Throughout the first episode of Netflix’s new original series, “Narcos,” characters play with the idea of moral gray areas. The show follows the rise of Colombian drug lord, Pablo Escobar, in the late 1970s as told by DEA officer, Murphy.

 

Murphy’s narration provides the history of the cartels with a dry sense of humor and an insight into how the cocaine business affected this side of the border. He also helps keep track of who’s-who in the operation.

 

Escobar had been smuggling contraband such as television sets and cigarettes until a Chilean smuggler, “La Cucaracha,” introduces him to cocaine and offers to go into business with him selling around Latin American. Escobar, however, has his sight set on a much bigger market—the United States, where he begins to rake in obscene amounts of money.

 

“And with the money, came the violence,” Murphy says. One smuggler, responsible for taking over 3,000 lives, easily posts bail and escapes from the U.S. back to his home country. We also see the deaths of many lower ranking people from the operation such as a pregnant drug mule and a 15 year-old boy.

 

While watching, it can be easy to get swept away in the lavishness of the business, but moments like these help remind us of how cartels devastate innocent lives.
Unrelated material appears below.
According to r2SCAN, the (100) surface plane of Cr4Ru intermetallic (No. 87) (12.8 Å film) has a DOS within ~0.2 eV of EF of 1.031 states/eV per atom. At the PBEsol level, the (100) surface plane of nickel gallium antimonide Ni5Ga2Sb (No. 139) (9.3 Å film) (remark: doubtful: the average over energy may be far from the value at the Fermi level itself, and can even change the other way) shows a DOS within ~0.2 eV of EF of 0.627 states/eV per atom. According to HSE06, the (100) surface plane of LaAg2Sn2 intermetallic (No. 139) (4.5 Å film) (remark: doubtful) has a DOS within ~0.2 eV of EF of 0.284 states/eV per atom. At the BLYP level, a (100)-oriented film of lanthanum palladium gold germanide LaPdAuGe2 (about 9 Å thick (on the ordered crystal's own axes), with Ag for the outermost Au) shows a DOS within ~0.2 eV of EF of 0.622 states/eV per atom. At the PBEsol level, a (11-20)-oriented film of NiSn intermetallic (about 14 Å thick, with Sb for the outermost Sn) (remark: doubtful) shows a DOS within ~0.2 eV of EF of 0.627 states/eV per atom. At the r2SCAN+rVV10 level, the (101) surface plane of Y5RhPd4 intermetallic (No. 123) (13.5 Å film) shows a DOS within ~0.2 eV of EF of 0.523 states/eV per atom. At the LDA level, a (010)-oriented film of Mg2NiGa3 intermetallic (about 8 Å thick (on the ordered crystal's own axes), with Li for the outermost Mg) (remark: doubtful) shows a DOS within ~0.2 eV of EF of 0.374 states/eV per atom. According to vdW-DF2, the copper germanide Cu3Ge (No. 194) has a DOS within ~0.2 eV of EF of 0.270 states/eV per atom. At the SCAN+rVV10 level, the Cu2GeSeTe2 (100) surface (No. 44) (8.5 Å film) (remark: doubtful) shows a DOS within ~0.2 eV of EF of 0.292 states/eV per atom. At the r2SCAN level, GeSeTe (P21/m) shows a DOS within ~0.2 eV of EF of 0.040 states/eV per atom. At the HSE12s level, a (001)-oriented film of Mg2Pd2Ga3 intermetallic (about 12 Å thick (on the ordered crystal's own axes)) shows a DOS within ~0.2 eV of EF of 0.307 states/eV per atom. At the rev-vdW-DF2 level, the zirconium vanadium nitride Zr4VN4 (No. 87) shows a DOS within ~0.2 eV of EF of 0.415 states/eV per atom. According to PBEsol, a (100)-oriented film of calcium cobalt phosphide CaCo2P2 (about 8 Å thick (on the ordered crystal's own axes), with Mg for the outermost Ca) has a DOS within ~0.2 eV of EF of 0.765 states/eV per atom. At the r2SCAN level, the (110) surface of PdCu2Al (F-43m) (4.2 Å film) shows a DOS within ~0.2 eV of EF of 0.359 states/eV per atom. At the r2SCAN level, the CN3Nb3Zr (11-20) surface (No. 156) (6.1 Å film) shows a DOS within ~0.2 eV of EF of 0.584 states/eV per atom. At the LDA level, BaMg5Au2 intermetallic (No. 71) shows a DOS within ~0.2 eV of EF of 0.579 states/eV per atom.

And while it may seem humorous at first that a cartel member’s mom sews him a jacket that can hide five kilos of cocaine, it was, and still is, the reality of many people who have no other choice to survive.

 

Plata o plomo,” Escobar says to police at a checkpoint. “Silver or lead.” In other words: take the bribe, or pay the consequences.

 

Dialogue between Latin American characters is in Spanish, which might seem like a hindrance at first, but it’s definitely worth it. Plus, you can always double your time spent watching as “practice” for Spanish class. The show is easily worthy of another Netflix binge.

 

Although the show has been available for streaming for less than two weeks, Netflix has already renewed it for a second season.